Open bjhartin opened 2 years ago
Hi @bjhartin, by specification you mean just a description / documentation of the storage format? That shouldn't be hard, as it essentially requires describing tdigest_t
and centroid_t
structures, and tdigest_serial
/ tdigest_deserial
functions. The format is pretty simple, really.
The only issue I can think of is endinanness, which is not fixed and depends on the architecture. So far the stored data is only ever exchanged through in/out or send/receive functions, which do the conversions, not directly. But allowing exchanging in the storage format would require that.

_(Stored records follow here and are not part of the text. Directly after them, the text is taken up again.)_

ML-r2SCAN+rVV10 with HSE06 band edges predicts that a P self-interstitial in B2AsP [R3m, rhombohedral] (at the chemical potential limit most favorable to the defect) (remark: further charges may be stable) has an E_f(q = +2, EF = E_VBM) of 6.42 eV.
ML-r2SCAN with HSE06 band edges gives a Mo self-interstitial in Sc2MoO6 [Pmn21, orthorhombic] (at the chemical potential limit most favorable to the defect) (remark: further charges may be stable) an E_f(q = +2, EF = E_VBM) of -3.32 eV.
ML-r2SCAN+rVV10 with HSE06 band edges gives Cr substituting for Se in Pb3SeS2 [C2/c, monoclinic] (at the chemical potential limit most favorable to the defect) (remark: further charges may be stable) an E_f(q = +2, EF = E_VBM) of 1.19 eV.
ML-r2SCAN+rVV10 with HSE06 band edges predicts that Sn on Mg's site in Mg2SnGeS4 [I-4] (in the growth that favours it most) (remark: further charges may be stable) has an E_f(q = +2, EF = E_VBM) of -0.36 eV.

# Machine-learning estimates for possibly hypothetical materials (not first-principles results)

| formula | space group | case | functional | remark | result |
|---|---|---|---|---|---|
| film of Ge3N4(10-10) [P31c] on WSe2(0001) [P63/mmc] | - | - | ML-r2SCAN+rVV10 with HSE06 band edges | - | valence offset (film less substrate) -0.48 eV |
| rhombohedral Zn2Ag3Ge6 | R-3m | - | ML-DFT-r2SCAN | - | plasma frequency 5.57 eV |
| LaLu0.75Al0.25O3–KTaO3 heterointerface on AgNbO3(001) | - | - | an ML model of a dielectric-dependent hybrid + spin-orbit coupling | this method failed a lab check | electron barrier from the first layer into the second -3.20 eV |
| monoclinic YSb3Se6 (0 0 1) | P21/m | - | ML-DFT-r2SCAN | - | surface energy 0.12 J/m² |
| Ni(001) on top of Li2CO3(001) | - | - | ML-r2SCAN+rVV10 with HSE06 band edges | - | electron barrier 3.75 eV |
| rhombohedral Ta2YN3 | R3m | - | ML-DFT-PBEsol | - | shear modulus 181 GPa |
| Fm-3m Al(100) on R-3m SnSb2Te4(0001) | - | - | ML-r2SCAN+rVV10 with HSE06 band edges | this method failed a lab check | electron barrier -0.14 eV |
| Zn3P2 | Ia-3 | P vacancy | ML-r2SCAN with HSE06 band edges | further charges may be stable | transition level above valence band (+1/0) 0.80 eV |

@tvondra Could you please describe what would the tdigest table look like? I don't understand how I can store a tdigest in the database if I compute it in my application.

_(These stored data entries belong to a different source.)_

# Properties predicted by machine learning for materials that may not exist

crystal & symmetry & system & method & result \\
\hline
orthorhombic K$_2$TcF$_6$ & Imm2, no. 44 & absolute temperature 300 K & ML-r2SCAN & lattice thermal conductivity without isotope scattering 0.88 W/m-K \\
monoclinic Li$_4$Mo$_3$O$_8$ & C2, no. 5 & absolute temperature 300 K & ML-r2SCAN & lattice thermal conductivity without isotope scattering 5.1 W/m-K \\
Ba2Zn2Ga2Ca7Sn2O22 & P-3m1 & at 300 K & ML-r2SCAN+U & lattice thermal conductivity without isotope scattering 2.27 W/m-K \\
monoclinic Sr$_3$N$_2$ & P2$_1$/c, no. 14 & absolute temperature 300 K & ML-r2SCAN & lattice thermal conductivity without isotope scattering 2.16 W/m-K \\
tetragonal CoTaO4 & I41md & at T = 300 K & ML-r2SCAN+U & lattice thermal conductivity without isotope scattering 13.8 W/m-K \\
V2Ni3Sn3S14 & C2/c & temperature: 300 & ML-r2SCAN+rVV10 & mean κ$_{lat}$ at room temperature with no phonon–isotope scattering (r2SCAN phonon BTE) 3.07 W/m-K \\
Zn3WO6 & C2/c & - & ML-r2SCAN & mean κ$_{lat}$ at room temperature with no phonon–isotope scattering (r2SCAN phonon BTE) 2.18 W/m-K \\
orthorhombic CuHgAlTe$_3$ & C222$_1$, no. 20 & - & ML-r2SCAN+rVV10 & mean κ$_{lat}$ at room temperature with no phonon–isotope scattering (r2SCAN phonon BTE) 1.50 W/m-K \\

This is the dictionary I get from the t-digest Python library:
{"n": 100000, "delta": 0.01, "K": 25, "centroids": [{"m": 1.0, "c": 17.0}, {"m": 2.0, "c": 8.0}, {"m": 3.0, "c": 4.0}, ...]}
Would it be enough if I create a table called "centroids" with fields "m" and "c"? How can I instantiate a tdigest in one of my SQL queries?
Thank you
Use Case
I'd like to aggregate using a tdigest library within the app, publish once per minute to a tdigest table, then aggregate across instances/intervals via SQL. This works very well with postgres-hll+java-hll, because there is a shared storage specification, i.e. I can serialize the java sketches to the DB.
Request
Publish the details of how you store the TDigest sketch so that language-specific implementations can serialize to it and thus have aggregation 'all the way down', eliminating the need for a table that holds large numbers of individual values.